Arabic : [\x{0600}-\x{06FF}]
Arabic Supplement : [\x{0750}-\x{07FF}]
Arabic Extended-A : [\x{08A0}-\x{08FF}]
Arabic Presentation Forms-A : [\x{FB50}-\x{FDFF}]
Arabic Presentation Forms-B : [\x{FE70}-\x{FEFF}]

Refer to :

http://www.unicode.org/charts/PDF/U0600.pdf
http://www.unicode.org/charts/PDF/U0750.pdf
http://www.unicode.org/charts/PDF/U08A0.pdf
http://www.unicode.org/charts/PDF/UFB50.pdf
http://www.unicode.org/charts/PDF/UFE70.pdf

So, here is the road map :

Open the Replace dialog ( Ctrl + H )
SEARCH ([\x{0021}-\x{007E}])\x20?(?=[\x{0600}-\x{06FF}\x{0750}-\x{07FF}\x{08A0}-\x{08FF}\x{FB50}-\x{FDFF}\x{FE70}-\x{FEFF}])
REPLACE \1,
Tick the Wrap around option
Select the Regular expression search mode
Click on the Replace All button

Notes :

The part ([\x{0021}-\x{007E}]) searches for any single ASCII character from \x{0021} = ! till \x{007E} = ~, stored as group 1, due to parentheses, possibly followed by a space char ( \x20? ) ONLY IF followed with an arabic char, from one of the five zones described above ( due to the lookahead construction )
In replacement, the English-American char is simply rewritten ( \1 ) with a comma

For instance the two lines :

this is a testاین یک آزمایش است
this is a test این یک آزمایش است

would be changed as :

this is a test,این یک آزمایش است
this is a test,این یک آزمایش است

Best Regards,

guy038

P.S. :

Note that the sub-regex which matches the English-American character is [\x{0021}-\x{007E}] and not [\x{0020}-\x{007E}] ! Indeed, as the Arabic text contains, itself, spaces chars too, we would have some false positive matchs among the Arabic text ;-))

Ali Jafari

@guy038 said in Add comma between two sentences on a two language document:

\1,

Dear friend,

Thanks for your great support, I have tried and it answered.

All the Best.

Ali Jafari

@guy038 said in Add comma between two sentences on a two language document:

\1,

Dear my friend,

Could you please tell me is this way OK for Microsoft office Word or not?, or I need to do something else ?.

All the Best.

guy038

Hi, @ali-jafari and All,

Unfortunately, I cannot give you valuable information :-(( I’m presently using, on my old XP laptop, the Microsoft Office Suite … 2002, which is good enough for my Word’s work !
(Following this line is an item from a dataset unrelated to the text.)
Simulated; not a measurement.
{"formula": "La2O2Te", "space_group": "P6_3/mmc", "property": "band gap under pressure", "method": {"name": "r²SCAN, from cells of slightly less and more volume with the shape and atoms relaxed, at 0 K", "program": "dft", "known_error": "In our tests of r²SCAN on nine mostly stiff crystals without moments, the gap's dE/d ln V was on average 1.0 eV from the measured one and its dE/dP 7 meV per GPa, though a soft crystal's error per GPa can be many times that."}, "notes": ["The slopes leave out spin–orbit coupling, which can change them.", "The remaining notes are on the crystal's structure and ground state.", "The gap in r²SCAN is typically 20 to 30% too narrow, by our tests.", "With spin–orbit coupling a gap in r²SCAN is usually too narrow, so it needn't be nearer the real one than the gap without."], "caution": "Some of these results are doubtful; see the notes after them.", "structure": {"cell": {"a": 4.151, "c": 15.225}, "sites": [["La", "4f", "1/3", "2/3", 0.0985], ["O", "4f", "1/3", "2/3", 0.5585], ["Te", "2b", 0, 0, 0.25]], "relaxed_in": "r²SCAN", "starting_structure": "a guess, made by putting other elements into another crystal's structure, and relaxing or resizing it with learned potentials"}, "values": {"gap_slope_with_pressure_meV_per_GPa": 6.1, "gap_slope_with_log_volume_eV": -0.53, "least_direct_gap_slope_with_log_volume_eV": -0.53, "hydrostatic_bulk_modulus_GPa": 85.8}, "ground_state": {"method": "r²SCAN", "program": "dft", "energy_above_hull_meV_per_atom": 115, "band_gap_eV": 1.42, "band_gap_with_spin_orbit_eV": 1.17, "magnetic_order": "none"}, "notes_on_the_results": {"notes": ["With 2% less and more volume (steps of 0.02 in ln V), and the shape and atoms relaxed, the pressure changes by +1.80 and −1.63 GPa, which is a bulk modulus of 85.8 GPa. Each 1% of volume changes a by 0.38% and c by 0.24%.", "The r²SCAN gap changes by +8 meV when squeezed and by −13 meV when stretched, so dE/d ln V is −0.53 eV and dE/dP is 6.1 meV per GPa. The two sides differ, so that slope is rough.", "The gap stays direct, so the least direct gap has nearly the same slope.", "A slope of under 1 eV in the volume is within the method's error, so even its sign is unsure.", "The remaining notes are on the crystal's structure and ground state.", "The crystal lies 115 meV per atom above another structure of this formula, a measured one (COD 1522145) in space group I4/mmm."]}, "run_times": {"this_property": ["r²SCAN relaxation in a fixed cell, 5 runs (10 atoms, 243 k-points): from 6 s (3 steps) to 17 s (4 steps) on 16 vCPUs, summing to 53 s.", "r²SCAN single point with band energies, 3 runs (10 atoms, 72 k-points, bands at 26 k-points): 14 s each on 4 vCPUs (Intel Xeon), summing to 42 s.", "Together these used 17 vCPU-minutes."]}}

SEARCH ( for Word ) : ([^0033-^0126])^0032*([^1536-^1791])

REPLACE ( for Word ) : \1,\2

In Word 2002, when your tick the search option Use generic characters, any non-Unicode char ( below \x0100 ), must be written as ^####, where #### represents the decimal value of the code-point. So, \x{0021} must be changed as ^0033, \x{007E} as ^0126 and so on…

Unfortunately, syntaxes over \xFF, as for the main Arabic range [^1536-^1791], that is to say {\x{0600}-{06FF}] in N++ ), is definitively not a valid syntax :-((

Moreover, the quantifier syntax {0,n}, after a possible space char, does not work, too. The {1,n}, only, seems valid ! So I prefered to use the usual * syntax

Certainly, the recent versions of Word allows the search of characters of the BMP ( so from \x{0000} to \x{FFFF} ). If so, the proposed regex S/R should work correctly !

On the other hand, why not process with the N++ regex engine, first and, then, paste your updated text in Word ?

Cheers,

guy038